Day 8 - Stingray is for Eating?
We headed out to the beach today and met up with some more of Ana's relatives for lunch. Aunt, uncle, cousin, brother, sister, niece, and their assorted boyfriends and girlfriends. Which brings me to another point about Brazil. Family seems to be very important here. Extended family units are often found living together, cousins, aunts, uncles, brothers, and sister commonly live only a few miles from one another. They don't seem to subscribe to the "move out on your own and then you only see you family on holidays" theory that seems so common in the USA. At any rate, it has been a bit intimidating meeting so much of Ana's family in such a short time and trying to make a thousand different good first impressions when I don't speak more than a few words of Portuguese.

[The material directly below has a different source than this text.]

Estimates from a network trained on simulations for materials that may not exist (not simulated directly)

Crystal  Functional  Remark  Valence band lineup (In0.25Al0.0625Ga0.6875As0.5P0.5 measured from Al0.625Ga0.375As) [eV]
In0.25Al0.0625Ga0.6875As0.5P0.5/Al0.625Ga0.375As on GaAs(001)  ML-HSE06 + spin-orbit coupling  this method failed a lab check  0.12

After we were done drinking some beer and hanging out at the beach restaurant, we headed to another restaurant to really eat lunch. Ana had been keen on me trying stingray or muqueca de arraia, since I had expressed my desire to try new things while I am here. I had no idea what stingray would even look like, and was a bit surprised with what showed up. It looked like thin, stringy shreds of white fish like meat. It was served in a yellow sauce with some vegetables and, of course, manioc flour on the side. I tried it and it wasn't half bad, probably not something I'd order on a regular basis, but certainly an interesting experiment.
That night we went out to another bar and had some pizza and a couple beers. Ana also purchased, for 5 reais, a pair of earrings from some guy that apparently were made from discarded aluminum cans. I never would have been able to tell if he hadn't told us. After we were done, we headed to the grocery store because we had decided that I would make cookies and she would make cheesecake for the family Christmas Eve get together tomorrow. It was hard to find the ingredients for both of our dishes, as they aren't commonly made in Brazil. There were no chocolate chips for the cookies, so we had decided to go with chocolate chunks from a chopped up chocolate bar and we aslo had a hard time finding brown sugar and cream cheese (they have cream cheese in Brazil, but it's an entirely different consistency, so we needed American style cream cheese). We eventually found everything we needed, more or less, and got in the shortest line in the store and waited, and waited ,and waited, watching as people who hadn't even been in the store yet when we got into line get into other lines and leave before we could get checked out. However, we did get to witness a few guys purchasing an entire shopping cart full of whisky.